I am passing these records through a lookup with values containing the correct character set and encoding:

key,value
TR1311,À la Albéniz

e.g.:

marc_map(001,identifier)
lookup(identifier,'lookup.csv')
marc_replace_all('245',a,$.identifier)

This is working fine, however the output is not what I was expecting:

=001  TR1311
=245  10$a{copy} l{deg} la Alb{caron}niz Alb{copy}{flat}niz$h[electronic resource]

I'm not entirely clear what's going on here. All of the resources I am working with are in the UTF8 domain. Moreover, I understand Catmandu uses UTF8 default.
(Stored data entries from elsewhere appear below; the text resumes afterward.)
{"compound": "zinc-blende gallium nitride(110) surface", "system": "20.7 Å thick film", "method": "HSE06@PBE", "CBM depth below vacuum [eV]": 3.81, "experiment": "GaN (P63mc): electron affinity = 4.1 eV"}
{"compound": "Y2TaNbO8", "space_group": "P2", "method": "DFT-PBE", "electron band mass [m0]": 2.89}
{"compound": "Cd3Hg3S3Te2Se", "space_group": "P31m", "method": "BLYP+D3(BJ)", "theoretical widest gap in the density of states around E_F [eV]": 0.222, "theoretical energy of the lowest unoccupied state relative to the highest occupied state [eV]": 0.000}
{"compound": "HfZr2Se6", "space_group": "P-31m", "system": "sheet, 2-layer slab", "method": "PBE+D3(BJ)", "theoretical E_g^dir [eV]": 1.125}
{"compound": "Al2CTe", "space_group": "R3m", "system": "neutral H interstitial, 28-atom cell, from the pure elements", "method": "DFT (r2SCAN)", "remark": "doubtful: it includes the strain energy of another functional's geometry", "E_f [eV]": 0.15}
{"compound": "BaSrF2I2", "space_group": "P21/m", "system": "(010) surface, 9.1 Å film", "method": "HSE06@PBE", "CBM depth below vacuum [eV]": 1.47}
{"compound": "Cd5S3SeTe", "space_group": "R3m", "method": "PET-OMat-S (machine-learned potential)", "bulk modulus B_0 [GPa]": 46}
{"compound": "CoNiAs2(11-20) surface", "space_group": "P-3m1", "system": "3.6 Å thick film", "method": "vdW-DF-C09", "DOS near E_F (about ±0.2 eV) [states/eV per atom]": 0.548}
{"compound": "elpasolite (dipotassium sodium hexafluoroaluminate)", "system": "Pb_Na defect, 1-in-4 replacement", "method": "DFT-PBE", "M_tot per cell [μB]": 1, "highest spin magnetic moment among all atomic sites [μB]": 0.106}
{"compound": "GaAlN2", "space_group": "P4/mmm", "method": "BLYP", "theoretical E_g [eV]": 1.04}
{"compound": "LiHg3", "space_group": "P6_3/mmc", "system": "Ag_Li defect, 1-in-6 replacement", "method": "DFT (LDA)", "substitutional energy [eV]": 1.28}
{"compound": "3R-MoSSe", "system": "sheet, 1L", "method": "DFT (r2SCAN)", "electron band mass [m0]": 0.54}
{"compound": "MgPbO2", "space_group": "P4mm", "method": "r²SCAN+rVV10", "electron band mass [m0]": 0.42}
{"compound": "Ga3Al2PSb3As", "space_group": "Cm", "method": "PBE+D3", "remark": "doubtful: it includes the strain energy of another functional's geometry", "ΔE_mix vs. Cm Ga3Al2PAs4 and Cm Ga3Al2PSb4 [meV/atom]": 1.903}
{"compound": "ZrSnSe4", "space_group": "P2/m", "method": "DFT-PBEsol", "DOS near E_F (about ±0.2 eV) [states/eV per atom]": 0.246}
{"compound": "Cu", "space_group": "Fm-3m", "system": "Au substituting for Cu, 1 in 27", "method": "DFT-PBE", "substitutional energy [eV]": -0.05}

I've tried converting from MarcMaker to ISO and vice versa without any luck. Ideas? Rather stumped....

phochste commented 5 years ago

@jasloe Indeed Catmandu uses UTF-8 by default there is on this page some hints how to preprocess files that have the wrong encoding: https://metacpan.org/pod/release/HOCHSTEN/Catmandu-MARC-1.251/lib/Catmandu/MARC/Tutorial.pod

In your fixes there is a wrong usage of the marc_replace_all command. This Fix needs three arguments:

  1. The MARC path you want to fix
  2. A regular expression of the parts of the MARC (sub)fields you want to replace
  3. The replacement string

In your case the marc_replace_all should have been written like:

marc_replace_all('245a','^.*$',$.identifier)

Or with the marc_set Fix this could be easier written as:

marc_set(245a,$.identifier)
nics commented 5 years ago

Can this be closed?